=== Your objective ===
Only the lines that include "positive" should be copied from the data below.

=== Dataset entries ===
gas-phase ion-pair formation e⁻ + Ru(allyl)Cl(CO)2 → Ru(allyl)(CO)2⁺ + Cl⁻ + e⁻
functional: B2GP-PLYP-D3(BJ)//ωB97X-D3(BJ)
remark: not checked against measurements
thermochemical threshold at 0 K: 6.91 eV

gas-phase dissociative electron attachment e⁻ + SnMe3(CH2tBu) → SnMe3⁻ + CH2tBu
functional: B2GP-PLYP-D3(BJ)//ωB97X-D3(BJ)
remark: not checked against measurements
thermochemical threshold at 0 K: 1.31 eV

gas-phase dissociative ionization e⁻ + BCl2(NEtMe) → BCl2 + NEtMe⁺ (rearranged) + 2 e⁻
functional: r2SCAN-D4//ωB97X-D3(BJ)
remark: not checked against measurements
thermochemical threshold at 0 K: 10.29 eV

gas-phase DI channel e⁻ + InF$_{2}$Cl → 2e⁻ + InF$_{2}$⁺ + Cl
functional: CCSD(T)//ωB97X-D3(BJ)
remark: not checked against measurements
thermochemical threshold at 0 K: 12.63 eV

Cl⁻ formation from gaseous NbOCl$_{2}$ by electron-induced ion-pair dissociation, leaving NbOCl⁺
functional: ωB97M-V//ωB97X-D3(BJ)
remark: not checked against measurements
thermochemical threshold at 0 K: 9.12 eV

the gas-phase dissociative ionization e⁻ + MoCpMe2 → MoMe2 + Cp⁺ + 2 e⁻
functional: PBE0-D3(BJ)//ωB97X-D3(BJ)
remark: not checked against measurements; a ground state's spin is unsure
thermochemical threshold at 0 K: 11.43 eV

electron-impact ion-pair formation from gas-phase SeCl(NCO) yielding SeCl⁺ and NCO⁻
functional: CCSD(T)//ωB97X-D3(BJ)
remark: not checked against measurements
thermochemical threshold at 0 K: 8.24 eV

the gas-phase dissociative ionization e⁻ + GeH2(tBu) → GeH2 + tBu⁺ + 2 e⁻
functional: PBE0-D3(BJ)//ωB97X-D3(BJ)
remark: not checked against measurements
thermochemical threshold at 0 K: 8.53 eV

the gas-phase ion-pair formation e⁻ + BCl3(thf) → BCl2(thf)⁺ + Cl⁻ + e⁻, thf: tetrahydrofuran
functional: ωB97M-V//ωB97X-D3(BJ)
remark: not checked against measurements
thermochemical threshold at 0 K: 6.25 eV

gas-phase dissociative ionization e⁻ + Co(MeCp)H → CoH⁺ + MeCp + 2 e⁻
functional: r2SCAN-D4//ωB97X-D3(BJ)
remark: not checked against measurements
thermochemical threshold at 0 K: 11.37 eV

gas-phase dissociative ionization e⁻ + SnH3Et → SnH3 + C2H5⁺ + 2 e⁻
functional: CCSD(T)//ωB97X-D3(BJ)
remark: not checked against measurements
thermochemical threshold at 0 K: 10.86 eV

the gas-phase ion-pair formation e⁻ + MnO(OH)2 → Mn(OH)2⁺ + O⁻ + e⁻
functional: ωB97M-V//ωB97X-D3(BJ)
remark: not checked against measurements; unsure, as CCSD(T) disagrees
thermochemical threshold at 0 K: 10.66 eV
We ran r²SCAN on WMo2N3 (space group P63/mmc, No. 194) (5 GPa) and found that its V/N is 9.9 Å^3/atom.

When NaBaCeSbO6 (space group F-43m) is calculated with MACE-MPA-0 (machine-learned potential), the V/N is 15.2 Å^3/atom.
When Bi3O2S2F (I4mm, no. 107) is calculated with r²SCAN+rVV10, the D_calc is 8.19 g/cm3, the E_hull (compound itself excluded from the hull) is 13 meV per atom and the cohesive energy E_c is 3.78 eV per atom.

## β-gallium sesquioxide, temperature: 300
r2SCAN results
phonon thermal conductivity κ_ph in the direction where it is highest, from the Boltzmann equation with r2SCAN at 300 K: 21.87 W/mK
r2SCAN-BTE orientationally averaged lattice thermal conductivity at 300 K in the isotopically pure limit: 17.80 W/mK
four-phonon (4ph) share of scattering among the phonons responsible for heat transport at 300 K from the Peierls–Boltzmann equation in r2SCAN: 4.7 %
phonon mean free path at which the normalized cumulative κ_L reaches 0.5 (BTE with r2SCAN, T = 300 K): 73.0 nm
κ_lat along the a axis at 300 K from the phonon Boltzmann equation in r2SCAN: 13.75 W/mK
BTE-calculated b-direction phonon thermal conductivity κ_ph at 300 K in r2SCAN: 21.87 W/mK
experiment: thermal conductivity = 0.2 W/(cm K) (β)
Computed values

Ge4C (C2/m, no. 12) by PBE (remark: doubtful: it includes the strain energy of another functional's geometry) -> ΔHf 0.41 eV per atom
WRu2Co (P4/mmm, no. 123) by PBE -> density of states N(E) averaged over approximately EF ± 0.2 eV 0.867 states/eV per atom, avg. Fermi velocity vF 3.919 10⁵ m/s
NbSe2, sheet, -0.75% biaxial strain in its plane by MACE-MPA-0 (machine-learned potential) -> energy difference ΔE with respect to the unstrained lattice 1.114 meV/atom, mean in-plane 2D stress (positive = tensile) -0.680 N/m
rocksalt TiN (Fm-3m, no. 225) by LDA -> ΔHf -2.18 eV per atom [lab value: formation enthalpy = -336.2 kJ/mol (B1, 298 K)]
Ga3PAs2 (P3m1, no. 156) by PBEsol -> CBM effective mass 0.06 mₑ
L12 ScPt3 (Pm-3m) by PBEsol -> K0 229 GPa
Zr2Pd3AlCl2 (I-4m2, no. 119), at a pressure of 2 GPa by r2SCAN+D3(BJ)-ATM -> density of states N(E) averaged over approximately EF ± 0.2 eV 0.466 states/eV per atom
CoZrSi2 (Pmn2_1, no. 31) by MACE-MPA-0 (machine-learned potential) -> mean atomic volume 14.1 Å3/atom
cristobalite-type GeO2 (P4_12_12, no. 92) by PBE+D3(BJ) -> relative energy E_rel (reference: P6222 structure) -72.84 meV/atom
InNbCS (R3m, no. 160) by r2SCAN -> density ρ 5.718 g cm⁻³, mean nearest-neighbour distance 2.370 Å, a-axis lattice constant 3.323 Å, unit-cell parameter c 22.95 Å, mean In-site bond distance (CN = 3) 2.634 Å
WCrO6 (Pm, no. 6) by r2SCAN+rVV10 -> calculated energy band gap 2.15 eV
CsLuC2O6 (C2/c, no. 15), +2% [100] uniaxial strain by PBEsol -> mean atomic volume 15.2 Å3/atom
Nb3AsP2 (Cm, no. 8), (010) in-plane biaxial strain of +1% by PBEsol -> energy difference ΔE with respect to the unstrained lattice 2.686 meV/atom, average in-plane stress (tensile positive) 2.741 GPa
Zn2STe (P3m1, no. 156) by LDA (remark: without LO-TO splitting) -> highest optical phonon frequency at Γ 312 cm^-1
Li8GeO6 (R-3) by rigid-ion Morse (force field) -> mean atomic volume 8.3 Å3/atom [lab value: Li8GeO6 (P63cm): volume = 9.37 Å³/atom (diffraction)]
SrCeO3 (P3m1), -1.5% biaxial strain in the (0001) plane by r2SCAN -> mean atomic volume 15.1 Å3/atom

Calculated properties

When Al4AsP3 (P63mc) is calculated with r²SCAN, the net magnetization is 0.00 μB/atom.
We ran r²SCAN on the (112̄0) CsLa₃SnTe₃ surface (#160) and found that its work function φ is 3.03 eV.
When Se₄O₇ (#4) is calculated with r²SCAN, the mass density is 4.01 g/cm^3, the ΔE vs. competing phases is 74 meV per atom and the atomisation energy per atom is 3.33 eV atom⁻¹.
When a neutral Se vacancy in K2HgSe (Fm-3m) is calculated with r²SCAN+rVV10, the change in net magnetic moment per vacancy is 0.00 μB.
We ran r²SCAN+rVV10 on CsZr₂(AsO₄)₃ (#167) and found that its E_form is -2.32 eV atom⁻¹.
When the (001) surface of CoPdSn2Te2 (P21/c) (sites: 1) is calculated with RPA, on RPBE's structures, the RPA adsorption energy of F is -0.05 eV.
When the (100) Hf₄C₃N surface (#221) (slab: large) is calculated with RPBE, the Ead of H using RPBE is -0.09 eV.
When PrNi₅ (#191) is calculated with r²SCAN (remark: 4f moments left out), the net magnetization is 0.31 μB/atom.
When VReO₆ (#1) (NSP calculation) is calculated with r²SCAN+U, the mass density is 5.59 g/cm^3.
We ran r²SCAN on TlSbO₃ (#163) and found that its mass density is 6.79 g/cm^3, its ΔE vs. competing phases is -102 meV per atom and its atomisation energy per atom is 4.00 eV atom⁻¹.
In experiments on Y2Mo3O12 (phase not stated), the optical gap is 4.1 eV (undoped, sol-gel sample, absorbs water, optical absorption). We ran HSE06 on orthorhombic Y2Mo3O12 (Pbcn) and found that its calculated energy band gap is 5.47 eV.
When CaLaSi₂ (#59) is calculated with r²SCAN (remark: the magnetic order is undecided), the maximum local magnetic moment is 0.17 μB, the saturation magnetization is 0.06 T, the unsigned degree of spin polarisation at EF is 21 % and the E(lowest non-FM order) − E(FM) is 2 meV per magnetic atom.
We ran DD-r²SCANH with spin-orbit coupling on Sn₂(BF₄)F₃ (#62) and found that its calculated energy band gap is 7.21 eV.
We ran r²SCAN+rVV10 on the (102) CuPN₂ surface (#122) and found that its work function φ is 5.54 eV.
When Mn₄Ir₆Ga₃ (#139) is calculated with r²SCAN, the E_form is -0.42 eV atom⁻¹.
When Ta₄PtC₄ (#87) is calculated with PBEsol, the rigidity modulus is 108 GPa and the Young modulus is 282 GPa.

First-principles data

Q: What does LAK on r2SCAN geometries give for an O atom (bonded to 2 Ga and 1 Zn; 2.91 Å from the defect) at an O vacancy (charge +2; the missing O was bonded to 1 In, 1 Ga and 2 Zn; nearest metals Zn at 1.9 Å, Ga at 2.4 Å, Zn at 2.5 Å, In at 2.6 Å and Ga at 3.4 Å) in InGaZnO$_{4}$ in the amorphous phase (remark: such values missed their lab check; a learned potential made the glass; includes a lasting rearrangement of the glass)?
A: The quadrupole coupling C_Q of ¹⁷O is 5.31 MHz.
CH₃C(O)NCH/Ni(111) was studied in rev-vdW-DF2, where its shortest interfacial C–Ni bond, adsorbate C to surface Ni equals 1.85 Å, its shortest interfacial N–Ni bond, adsorbate N to surface Ni equals 1.96 Å, its shortest interfacial O–Ni bond, adsorbate O to surface Ni equals 2.04 Å, its longest C-H bond length in the adsorbate equals 1.10 Å, its d(C–N) in the adsorbate equals 1.38 Å and its r(C–C) within the adsorbate equals 1.49 Å. CH2CHCH2 adsorbed on Al/Ni-terminated NiAl(110) was studied in rev-vdW-DF2, where its shortest interfacial C–Ni bond, adsorbate C to surface Ni equals 2.12 Å, its shortest interfacial C–Al bond, adsorbate C to surface Al equals 2.08 Å, its longest C-H bond length in the adsorbate equals 1.10 Å and its length of the longest C-C bond within the adsorbed species equals 1.46 Å.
First-principles data

r2SCAN gives CaRhGeSi2 in I4mm (on the lattice of SrRhGeSi2) a ρ_0λ along c of 16.24 10⁻¹⁶ Ω m².

r2SCAN predicts that GeV2C2Sn in P3m1 (on the lattice of GeSi2C2Sn) (remark: doubtful: the cells may be in different spin or electronic states, so their differences needn't come from the stated change) has a DOS within ~0.2 eV of E_F of 0.678 states/eV per atom.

Task: estimate the SCAN result for MgLaAl2 [P4/mmm].
Answer: calculated Eg 0.00 eV

Q: What does PBEsol+DMFT give for MnZn4 [Im-3m] (remark: not the ground state)?
A: The calculated Eg is 0.00 eV.

Q: What does DFT-HSE06 give for Pb4CdTe5 [Immm]?
A: The calculated Eg is 0.52 eV.

Task: estimate the DFT-HSE06 result for Mn6N [P-31m].
Answer: calculated Eg 0.00 eV

Q: What does B3LYP give for GaAl2N2P [Cm] (under biaxial strain of -1.2% in the (100) plane)?
A: The calculated Eg is 1.46 eV.

Q: What does DFT-r2SCAN give for LaYCo [Immm] (under uniaxial strain of -0.8% in the [100] direction)?
A: The calculated Eg is 0.00 eV.

Q: What does DFT-HSE06 give for La2Sn3SiSb2 [Fmmm]?
A: The calculated Eg is 0.00 eV.

Task: estimate the GW (G0W0@PBE) result for MgCd2S3 [P3m1] (under biaxial strain of +3.6% in the (0001) plane).
Answer: calculated Eg 2.29 eV

Q: What does DFT-HSE06 give for Rh2NiCu4 [I4/mmm] (remark: doubtful: the cell isn't fully relaxed)?
A: The calculated Eg is 0.00 eV.

Q: What does DFT-PBEsol give for ScInAlN3 [P3m1] (4 GPa)?
A: The calculated Eg is 1.62 eV.

Task: estimate the DFT-r2SCAN result for B2 IrAl [Pm-3m] (under biaxial strain of +0.75% in the (110) plane).
Answer: calculated Eg 0.00 eV

Task: estimate the DFT-HSE06 result for silver gallium ditelluride (AgGaTe2) [I-42d].
Answer: calculated Eg 1.19 eV
Experiment gives it a band gap of 1.32 eV.

Q: What does DD-RSH-CAM give for LiCaScF6 [P3]?
A: The calculated Eg is 13.33 eV.

Task: estimate the DFT-r2SCAN result for RbBrF6 [R-3m] (-1.5% biaxial strain in the (10-10) plane).
Answer: calculated Eg 4.17 eV

Task: estimate the M06-2X result for scandium oxide chloride (ScOCl) [Pmmn].
Answer: calculated Eg 8.90 eV

Task: estimate the TASK result for RbAg2RhF6 [R-3].
Answer: calculated Eg 2.59 eV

First-principles data

1. (010) Ag2CuSn surface (P21/m, monoclinic), 9.1 Å thick: PET-MAD-S 1.6 (machine-learned potential) surface energy 0.8 J/m2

Calculated properties

[HSE06 on r2SCAN geometries] InGaZnO4 (amorphous), In atom (bonded to 5 O; to 6 O without the defect; 2.37 Å from the defect) at an O vacancy (charge +2; the missing O was bonded to 2 In and 2 Zn; nearest metals Zn at 2.2 Å, In at 2.4 Å, In at 2.4 Å, Ga at 3.0 Å and Zn at 3.5 Å) (remark: such values missed their lab check, which had only other elements; a learned potential made the glass; includes a lasting rearrangement of the glass): quadrupole coupling constant C_Q of ¹¹⁵In = 355 MHz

compound  system  method  remark  log10 of the net rate per site in s⁻¹ at 150 °C, ignoring competing reactions  log10 of the net rate per site in s⁻¹ at 250 °C, ignoring competing reactions  log10 of the net rate per site in s⁻¹ at 350 °C, ignoring competing reactions
methylated amorphous SiO2 as a model for SiOCH, with 2.8 Si–CH3 nm⁻² and 1.4 OH nm⁻²  reaction Ru(tmm)(CO)3 → Ru(tmm)(CO)2* + CO (Ru(tmm)(CO)3 = tricarbonyl(trimethylenemethane)ruthenium) at a full inhibitor layer of acetic acid (bound by AcOH + OH* → C2H3O2* + H2O; 0.7 per nm²), in-plane cell area 1.45 nm², pressure of the gas 10 Pa  transition-state theory on optB88-vdW//r2SCAN+rVV10  not checked against measurements; an unconfirmed saddle; one patch of a glass that a learned potential made; the slab may have a lower form; with estimated vibrations  -12.9  -10.5  -8.9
formula  space group  method  result
(110)-oriented ReNb35N18 surface  Cm  r2SCAN  surface energy per unit area 3.03 J/m2
FeAgO2  Pna2_1  r2SCAN  largest local moment 3.53 μ_B; saturation magnetization 0.00 T; energy change from FM to the most stable non-FM ordering -393 meV per magnetic atom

Crystal  System  Method  Remark  Relative Gibbs energy of the post-reaction complex (25 °C, separated reactants as zero) [kJ/mol]
HF$_{2}$⁻-mediated Si–N bond scission in the SiBN model cluster Si(NH$_{2}$)$_{3}$-NHBH$_{2}$ in water  3 additional explicit water molecules, 1 M etchant, associative mechanism  ωB97M-V/SMD//B3LYP-D4  this method missed its lab check  -52.5
Si–C bond cleavage in the SiC or SiCO cluster model SiF$_{3}$-CH$_{2}$SiH$_{3}$ by HF$_{2}$⁻ in aqueous solution  3 additional explicit water molecules, 1 M etchant, associative mechanism  DLPNO-CCSD(T)/CBS//B3LYP-D4 plus ωB97M-V/SMD solvation  this method missed its lab check  -90.8
HF$_{2}$⁻-mediated Si–O bond scission in the SiO$_{2}$ model cluster SiF$_{3}$-OSiH$_{3}$ in water  3 additional explicit water molecules, 1 M etchant, associative mechanism  r2SCAN-D4/SMD//B3LYP-D4  this method missed its lab check  -47.7
Si-Si bond cleavage in SiF$_{3}$-SiH$_{3}$ (a cluster model of silicon) by OH⁻ in aqueous solution  3 additional explicit water molecules, 1 M etchant, associative mechanism  r2SCAN-D4/SMD//B3LYP-D4  this method missed its lab check  -175.5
First-principles data

* MgHgSe2 (P4/mmm): HSE06 hybrid DFT atomic volume 22.2 Å^3/atom
* ZrCuGe (P63/mmc): HSE06 hybrid DFT lowest Γ-point phonon frequency excluding acoustic modes (imaginary reported as negative) 72.53 cm⁻¹
* Y2SbTe (P4/mmm): r2SCAN meta-GGA calculated density 6.002 g cm⁻³, ⟨dNN⟩ 3.090 angstrom, lattice constant a 4.373 angstrom, unit-cell edge length c 6.180 angstrom, average of the 6 shortest interatomic distances from the Y site 3.092 angstrom
* ZrPt2S2Se4 (P3m1), +3% shear, axes [11-20] and [1-100]: rVV10 lowest Γ-point phonon frequency excluding acoustic modes (imaginary reported as negative) 24.67 cm⁻¹
* M'-YTaO4 (P2/c), +1% biaxial strain in the (100) plane: r2SCAN meta-GGA (remark: without LO-TO splitting) ω_max(Γ) 813 cm⁻¹; vs experiment: unstrained YTaO4 (M' (modified monoclinic), P2/c): highest zone-centre phonon = 818 cm⁻¹ (powder, Raman-active modes only, Raman spectroscopy)
* RuGa2 (Fddd): PBEsol+DMFT largest paramagnetic-state d-shell local moment at long times 0.046 μB, largest unscreened (instantaneous) d-shell local moment 1.460 μB
* HfZrSn2S8 (I-4m2): rev-vdW-DF2 average electron effective mass 0.15 m_e
* β-YAl3: r2SCAN meta-GGA calculated density 3.633 g cm⁻³, ⟨dNN⟩ 2.821 angstrom, lattice constant a 6.205 angstrom, unit-cell edge length c 20.95 angstrom, shortest Al nearest-neighbor distance 2.695 angstrom; vs experiment: a = 6.195, c = 21.137 Å (BaPb3 type, X-ray powder diffraction); YAl3 (phase not stated): density = 3.613 g/cm³ (X-ray density)
* TiIr2Al (I4/mmm): DFT (PBEsol) incompressibility 252 GPa
* In5GaAs6 (P31m): DFT (PBEsol) elastic stiffness coefficient c44 22.79 GPa, Poisson's ratio (Voigt–Reuss–Hill average) 0.293, empirical Vickers hardness estimate 4.162 GPa, aggregate compressional wave velocity VP 4.112 km s⁻¹, transverse elastic wave velocity in the polycrystal 2.225 km s⁻¹, elastic-constant Debye temperature TD 245.9 K
* Ga2Si2O7 (Fd-3m): DFT-LDA calculated band gap 1.77 eV
* KNaOsO4 (I-4): r2SCAN meta-GGA lowest Γ-point phonon frequency excluding acoustic modes (imaginary reported as negative) 105.1 cm⁻¹, mean high-frequency relative permittivity 2.531, n∞ (orientational average) 1.591
* FeCoNi2 (P4/mmm): DFT (PBEsol) lattice constant a 3.454 angstrom, unit-cell edge length c 3.551 angstrom, calculated density 9.099 g cm⁻³, ⟨dNN⟩ 2.443 angstrom, average bond length from Ni to its 12 closest atoms 2.465 angstrom
* PtF2Br2 (Cmmm): rVV10 shear modulus (VRH average) 17.26 GPa, E_VRH 44.22 GPa, Poisson's ratio (Voigt–Reuss–Hill average) 0.281
* YSc2InN (P4/mmm): DFT (PBEsol) (remark: without LO-TO splitting) ω_max(Γ) 481 cm⁻¹
* SiS2F5 (C2/m): HSE06+D3(BJ) density of electronic states g(E) within roughly 0.2 eV on either side of the Fermi level 0.123 states/eV per atom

=== Exercise solution ===
NbSe2, sheet, -0.75% biaxial strain in its plane by MACE-MPA-0 (machine-learned potential) -> energy difference ΔE with respect to the unstrained lattice 1.114 meV/atom, mean in-plane 2D stress (positive = tensile) -0.680 N/m
Nb3AsP2 (Cm, no. 8), (010) in-plane biaxial strain of +1% by PBEsol -> energy difference ΔE with respect to the unstrained lattice 2.686 meV/atom, average in-plane stress (tensile positive) 2.741 GPa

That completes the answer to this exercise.